Although it is possible to create datasets highlighting these features, it seems unlikely this can be done through supervised training. Most researchers have explored "self-supervised" approaches. The impressive generative adversarial networks (GANs, originally developed by Ian Goodfellow in 2014, are an example, putting two neural networks — one generating images and one recognizing objects in an image — into competition, with the generator trying to trick the discriminator into recognizing computer-generated objects as genuine.Generative Adversarial Networks (GANs) have proven a popular technique for creating "deep fakes," as is testable from https://thispersondoesnotexist.com/

This site provides an uncannily familiar (though usually celebrity-level pretty) face despite being fradulent.
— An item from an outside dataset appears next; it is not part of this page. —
Within ML-DFT (r2SCAN), La4Pd3 in R-3m is found to have a position of the lowest plasmon resonance of 10 eV. MoRb2N6 in #191 was studied in ML-DFT (r2SCAN), where its κL,min equals 0.66 W/(m K). Within ML-r2SCAN+rVV10, La4S3 in R-3m (remark: probably metallic, and in good metals electrons carry most of the heat) is found to have a κL,min of 0.52 W/(m K). Within ML-HSE06 + SOC, the Si1−xGex (x = 0.46875)/Si1−xGex (x = 0.125) interface, strained to Ge (110) is found to have a predicted energy gap of the second layer of 0.8 eV. SrLi2O2 in I41/amd was studied in ML-DFT (r2SCAN), where its magnetic moment per atom equals 0.00 μB per atom. Within ML-DFT (r2SCAN), HgAg2GeO4 in #7 is found to have a vibrational free energy at 1000 K of -364 meV per atom. Within ML-DFT (r2SCAN), Nd3Sr2P3O18 in #2 (for T = 300 K) is found to have a four-phonon scattering as a percentage of all scattering of heat-carrying phonons of 27. CPd4Ag3 in #123 was studied in ML-DFT (r2SCAN), where its cohesion energy calculated with SO coupling equals 4.0 eV/atom. Within ML-DFT (r2SCAN), Co7Mn2Y3 in #166 is found to have an rms band velocity at the Fermi level of 2.6 ×10⁵ m/s. C16H18O2 in #82 was studied in ML-DFT (r2SCAN), where its ∂Eg/∂p equals -65 meV/GPa. VKRbSe2S in #12 was studied in ML-r2SCAN+rVV10, where its hole effective mass along [001] equals 5 m0. Within ML-r2SCAN with HSE06 band edges, LaRh3 on top of 4H-SiC(0001) (remark: this method failed a lab check) is found to have a p-type barrier height of 1.7 eV. BiLa2K3S6 in #12 was studied in ML-r2SCAN+rVV10 shifted to the HSE06 gap, where its νd equals 12. SrCr2P4O14 in #2 was studied in ML-r2SCAN+U, where its vibrational free energy at 100 K equals 95 meV per atom. Ta2HfAl in P63/mmc was studied in ML-DFT (r2SCAN), where its SOC-corrected formation energy equals -0.2 eV/atom. Hf2TcRh in P4/mmm was studied in ML-DFT (r2SCAN), where its position of the lowest plasmon resonance equals 13 eV. cubic LaNi2(111) on an emplectite BiCuS2(001) substrate was studied in ML-r2SCAN+rVV10, where its shortest interfacial contact distance equals 2.3 Å. Within ML-r2SCAN+rVV10, C5H13P3O3 in #2 is found to have a predicted direct gap Eg^dir of 5.9 eV. Within ML-DFT (r2SCAN), RbGe20Sb4I7 in #221 is found to have an atomisation energy per atom of 3.2 eV/atom. Cs2SnF4 in I4/mmm was studied in ML-DFT (r2SCAN), where its magnetic moment per atom equals 0.00 μB per atom. Al5RuEr in #25 was studied in ML-DFT (r2SCAN), where its V/N equals 18 Å3/atom. Within ML-DFT (r2SCAN), Zn40Zr6Sr9 in #51 is found to have a C11 of 114 GPa. HfSb2 in #62 was studied in ML-rev-vdW-DF2, where its electronic DOS g(EF) equals 0.16 per eV per atom. Within ML-DFT (r2SCAN), a neutral missing oxygen atom in RuSr6O8 in #225 is found to have a change in total supercell magnetisation on introducing a vacancy of 0.01 μ_B. V3MnHf2 in #65 was studied in ML-DFT (r2SCAN), where its longitudinal speed of sound equals 4.2 km/s. Within ML-DFT (r2SCAN), Be17Mn2 in #187 is found to have a reflectivity at 450 nm of 48 %. AlLaBa2O5 in #14 was studied in ML-DFT (r2SCAN), where its vibrational free energy at 600 K equals -99 meV per atom. Within ML-hybrid DFT (HSE06), CuY2KSe4 in #63 is found to have a birefringence of 0.19. C4HP5 in #14 was studied in ML-r2SCAN+rVV10, where its tensile modulus equals 73 GPa. La3Si2Ni3Pt4Rh3 in #65 was studied in ML-DFT (r2SCAN), where its predicted band gap in the presence of spin-orbit coupling equals 0.0 eV. IrNiZn3V3 in #38 was studied in ML-DFT (r2SCAN), where its imaginary part of the dielectric function at 633 nm equals 30. Li8Ta2O9 in P-1 was studied in ML-DFT (r2SCAN), where its C44 equals 71 GPa.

More worryingly, it has become possible to create fake videos, such as this DeepFake video from Buzzfeed and Jordan Peele of Obama warning of the dangers of deepfakes: https://youtu.be/cQ54GDm1eL0

Other approaches, such as contrastive methods, have proven better at some basic reasoning tasks, though there are also worries about scaling. Many figures in computer vision have suspected older methods — such as the theory-driven models involving generalized cylinders — might combine usefully with neural networks to produce a more accurate understanding of the real-world. But these approaches are all still in their infancy and what will end up scaling and what will end up a mere line or two in a whiggish history of computer vision are currently unknown.